PPRuNe Forums - View Single Post - BA CityFlyer MPL FTE Jerez
View Single Post
Old 11th Jun 2014, 18:31
  #10 (permalink)  
Bealzebub
 
Join Date: Nov 1999
Posts: 2,312
Likes: 0
Received 0 Likes on 0 Posts
This isn't the thread for a long debate about this, but you can't compare airline training to selling a car. Airlines are offering a job, not a service. It is their responsibility to take a certain level of risk, just like every other industry.
Oh, but you can! A car and a training course are both products for sale. They both need buyers and they both need buyers with cash. Neither are interested in subsidizing you or guaranteeing any loan you might need to avail yourself of. That is your problem.

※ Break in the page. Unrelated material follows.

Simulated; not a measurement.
{"formula": "NiIr5", "space_group": "Pmmn", "property": "magnetic ground state among collinear orders", "method": {"name": "r²SCAN", "program": "dft", "known_error": "On metals of V to Ni other than oxides and halides in our tests, it told rightly whether a magnet has a net moment or is an antiferromagnet in 82 of 96, made strong magnets' net moments 14% too large on average, and gave moments to 13 of 22 that have no magnetic order. Its competing phases and elements may have used one too. Put on one zero, their energies agreed within 0.13 meV per atom in nine of ten, but about one magnetic run in fifty ended in another state."}, "notes": ["The moments are spins alone, and a site's is that within a sphere whose radius is about 0.4 of its atom's shortest bond.", "A label such as Ir1 counts that element's sites, in the structure's order.", "The values with spin–orbit coupling rest on a further run, with no atom moved and the spins started along c. All the others leave it out."], "caution": "Some of these results are doubtful; see the notes after them.", "values": {"magnetic_order": "antiferromagnetic", "kind_of_order_is_decided_in_this_method": false, "net_moment_μB_per_formula_unit": 0.0, "site_moments_μB": {"Ni": [0.3, -0.3], "Ir1": [0.03, -0.03], "Ir2": [0.03, -0.03], "Ir3": [0.04, -0.04]}, "with_spin_orbit": {"sizes_of_spin_moments_μB": {"Ni": 0.28}}, "without_it_on_the_same_k_points": {"sizes_of_spin_moments_μB": {"Ni": 0.36}}, "list_of_orders": [{"order": "spins opposed in half of the Ni–Ni pairs at 4.66 Å and none at 5.38 Å", "energy_meV_per_magnetic_atom": -1.6}, {"order": "the ground state's order (spins opposed in none of the Ni–Ni pairs at 4.66 Å and all at 5.38 Å)", "energy_meV_per_magnetic_atom": -0.4}, {"order": "parallel spins", "energy_meV_per_magnetic_atom": 0}, {"order": "no moments", "energy_meV_per_magnetic_atom": 0.6}]}, "structure": {"origin_choice": 2, "cell": {"a": 3.79, "b": 8.051, "c": 5.383}, "sites": [["Ni", "2a", 0.25, 0.25, 0.1274], ["Ir", "2a", 0.25, 0.25, 0.622], ["Ir", "4e", 0.25, 0.5814, 0.6261], ["Ir", "4e", 0.25, 0.5849, 0.1213]], "relaxed_in": "r²SCAN", "starting_structure": "a calculated one from the Alexandria database"}, "ground_state": {"method": "r²SCAN", "program": "dft", "energy_above_hull_meV_per_atom": 38}, "notes_on_the_results": {"notes": ["By their coarse meshes of k-points, the list's energies can be several meV off.", "The magnetic order is undecided, since the lowest states are too close to rank with confidence. The values are for one of them. Spins are parallel out to 4.66 Å, and opposed in all of the Ni–Ni pairs at 5.38 Å and in all at 5.99 Å. The spins form (001) layers 1.4 to 4.0 Å apart, two up and two down. DFT often gives a metal weak moments that the real one lacks, so this one's may not be real.", "This is the lowest state found from nine collinear starts. The list's distances and energies, per Ni, are from rougher runs with fewer k-points, on the structure relaxed from parallel spins. With the full k-points, and relaxed only where that promised a gain, this state lies 1.2 meV per Ni below the state without moments. Relaxing this order promised next to no gain, so its structure is the one to which the parallel start relaxed. The order that is lowest in the list ends 0.6 meV per Ni above this one."]}}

It isn't "their responsibility" to take on any level of risk. It is either a choice or a necessity to take on risk. Where risk is not a necessity, they will normally choose to avoid it unless the returns make the risk a worthwhile choice. In this case, and putting it bluntly, it is a case of here is an opportunity. You want to be an airline pilot, then put your money where your mouth is. If you don't want to, or can't, that is fine.........next!

There was a time when airlines footed the bill for everything connected with recruitment. Those times have long gone. The demise was in part driven by the simple economic doctrines of new world "lo-co" carriers. However it was also driven by the losses incurred by applicants that signed up, took the product, and then sold it to somebody else at the first opportunity. By way of example (and in the lifetime of this website) when airlines sought to "bond" applicants for their training costs, there was an absolute outcry on these forums about the abhorrence of such practices. Barely a week went by when somebody wasn't seeking advice for jumping their bond without penalty to themselves. Given the legal costs of recovery, the natural evolution for the airlines was to simply shift the burden. You want training that puts you in a position to do this job, then you pay for it. You want to leave and sell that training to somebody else?...... Fine you paid for it, do what you feel you have to.

Now you are left with maybe one ab-initio programme in the UK that (in certain circumstances) might be able to offer a financial guarantee for the loan necessary for that programme. That programme is extremely selective and competitive and if providing those guarantees proves costly it is just as likely to evaporate eventually.

So whether you choose to "waste your breath" or not, the reality is glaringly obvious and it isn't going to change anytime soon.